I'm reading Bloody Mary’s, Geoffrey Dennis’s 1934 account of being a British schoolboy in the 1890s.  

There's a diversion about Special Local Knowledge that all the boys acquire from each other at school, and one of their fascinations is that, even in the 1890s, Yorkshire shepherds had a separate system for "scoring" sheep. (Scoring, I presume, because you want to know how many score of sheep you have, rather than to know whether the sheep are winning.)   The numbers are:

Yah, Tiah, Tethera, Methera, Pip, 
Seezar, Leezer, Cattera, Hona, Dick, 
Yah-Dick, Tiah-Dick, Tether-a-Dick, Mether-a-Dick, Bumper, 
Yah-De-Bumper, Tiah-de-Bumper, Tether-de-Bumper, Mether-de-Bumper, Jigger.

So sheep #5 is Pip, #10 is Dick, #15 is Bumper, and #20 is Jigger.  Is that why Jack Aubrey calls a full glass (“A toast! Bumpers all round!”) a bumper?  They’re not all nonsense words, either; "pip" is apparently derived from Welsh pump. It’s not just one mad farmer’s habit, either; variants of the system have been collected from Yorkshire, Ireland, and (!) Ohio.

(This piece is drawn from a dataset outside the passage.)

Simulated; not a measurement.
{"formula": "MgAu6Ge", "space_group": "P4/mmm", "property": "orbital make-up of the electronic states", "method": {"name": "r²SCAN, with Löwdin's projections of the states", "program": "our DFT code", "known_error": "In our tests on 61 crystals, our DFT code and VASP agreed within 0.05 eV on a centre and 1 point on a share nine times in ten, but another choice of orbitals often changes a share by 10 to 60% of itself, and typically moves a centre by 0.1 eV, or by 0.3 for an early metal's d and 0.7 for a metal's p."}, "notes": ["Our DFT code projects the states on free atoms' orbitals, made orthogonal by Löwdin's method, and our own script averages over energy, so counts and shares are approximate.", "A shell's centre is the mean energy of the middle 80% of its filled states, over all its element's atoms, and its marks are the means around their 10% and 90% points. Its count includes its share of the bonds, so a formally empty shell has one too.", "Energies are from the Fermi level, and states are counted down to −12 eV, or −17 for Ge 4s and Ge 4p. A shell may have gaps between its marks, so its centre is a mean and needn't be a level. Weight in a distant band can pull a mark far out, and the centre too.", "Densities of states are of both spins, and are converged to about 5%, except beside narrow peaks and in dips. Those at the Fermi level are averaged over about 0.1 eV, so beside a steep edge they take in its tail.", "These states are calculated without spin–orbit coupling, which would split Au 5d."], "caution": "Some of these results are doubtful; see the notes after them.", "structure": {"cell": {"a": 4.109, "c": 8.327}, "sites": [["Mg", "1a", 0, 0, 0], ["Au", "1c", 0.5, 0.5, 0], ["Au", "1d", 0.5, 0.5, 0.5], ["Au", "4i", 0, 0.5, 0.2448], ["Ge", "1b", 0, 0, 0.5]], "relaxed_in": "r²SCAN", "starting_structure": "a calculated one from the Alexandria database"}, "values": {"filled_shells": {"Au 5d": {"electrons_per_atom": 9.7, "centre_eV": -4.58, "lower_mark_eV": -6.3, "upper_mark_eV": -2.8}, "Ge 4s": {"electrons_per_atom": 1.8, "centre_eV": -7.99, "lower_mark_eV": -10.6, "upper_mark_eV": -1.9}, "Ge 4p": {"electrons_per_atom": 2.9, "centre_eV": -3.85, "lower_mark_eV": -7.2, "upper_mark_eV": -0.4}}, "states_at_the_fermi_level_per_eV_per_atom": 0.33, "mean_states_per_eV_per_atom_in_ranges_from_the_fermi_level": {"−1.5 to 0 eV": 0.35, "−0.3 to 0 eV": 0.35, "0 to 0.3 eV": 0.3, "0 to 1.5 eV": 0.28}, "shares_at_the_fermi_level_percent": {"Ge 4p": 25, "Au 5d": 23, "Ge 4s": 3, "the rest": 49}, "states_at_the_fermi_level_per_eV_per_atom_of_its_element": {"Au 5d": 0.1, "Ge 4s": 0.077, "Ge 4p": 0.67}}, "ground_state": {"method": "r²SCAN", "program": "our DFT code", "energy_above_hull_meV_per_atom": 102, "magnetic_order": "none"}, "notes_on_the_results": {"notes": ["Within 1.5 eV of the Fermi level the density of states, per eV and atom and averaged over about 0.1 eV, is highest (0.54) at −0.65 eV. It stays above half of that from −1.08 to +0.33 eV. Within 1.5 eV of the Fermi level it is lowest (0.14) at −1.45 eV.", "The rest of the states lies in shells that aren't named, such as most elements' outer s, or in no orbital, as between the atoms. At the Fermi level it is so large that the named shells are a poor description. Most metals' empty p shells aren't projected on, so their neighbours' counts and shares take in part of that weight."]}, "run_times": {"this_property": ["Our DFT code, r²SCAN single point with density of states (8 atoms, 405 k-points, 2,048-point k-mesh for the density of states): 17 s on 16 vCPUs (Intel Xeon)."]}}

See also costermonger’s back-talk, which is not the sort of back-talk your mother warned you against.

Update: I am informed that school boys today still revel in these counting systems. Can’t blame them. Also, a variant of “Cattera, Hona, Dick” – eight, nine, ten – is, apparently, “Hickory, Dickory, Dock”, which everyone knows, and especially the mouse.